### TO DO
Once you have read the records below, restate them word for word.

### TASK MATERIAL
——————————

Crystal record: Sr2Pt3LiBi4 (P-4m2)

This crystal was derived from Sr2Pt3ZnSb4 (P-4m2) by replacing Zn by Li, then replacing Sb by Bi.

The geometry is from r2SCAN (our DFT code, 500 eV cutoff) under symmetry constraints. Values from the hybrid HSE06 (our DFT code), PBEsol (our DFT code) and r2SCAN+SOC (our DFT code) follow a separate relaxation.

Computing times, on virtual CPUs of a shared AMD EPYC server
Method | k-points | One run
r2SCAN (our DFT code) | 7×7×3 | 77 s on 1 CPU
r2SCAN (VASP) | 7×7×3 | not given
PBEsol (our DFT code) | 7×7×3 | 43 s on 1 CPU
mBEEF (VASP) | 7×7×3 | not given
r2SCAN+SOC (our DFT code) | 7×7×3 | 77 s on 2 CPUs
HSEsol (our DFT code) | 7×7×3 | 45 s on 8 CPUs
HSE06 (our DFT code) | 7×7×3 | 48 s on 8 CPUs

——————————

### TASK RESULT
Crystal record: Sr2Pt3LiBi4 (P-4m2)

This crystal was derived from Sr2Pt3ZnSb4 (P-4m2) by replacing Zn by Li, then replacing Sb by Bi.

The geometry is from r2SCAN (our DFT code, 500 eV cutoff) under symmetry constraints. Values from the hybrid HSE06 (our DFT code), PBEsol (our DFT code) and r2SCAN+SOC (our DFT code) follow a separate relaxation.

Computing times, on virtual CPUs of a shared AMD EPYC server
Method | k-points | One run
r2SCAN (our DFT code) | 7×7×3 | 77 s on 1 CPU
r2SCAN (VASP) | 7×7×3 | not given
PBEsol (our DFT code) | 7×7×3 | 43 s on 1 CPU
mBEEF (VASP) | 7×7×3 | not given
r2SCAN+SOC (our DFT code) | 7×7×3 | 77 s on 2 CPUs
HSEsol (our DFT code) | 7×7×3 | 45 s on 8 CPUs
HSE06 (our DFT code) | 7×7×3 | 48 s on 8 CPUs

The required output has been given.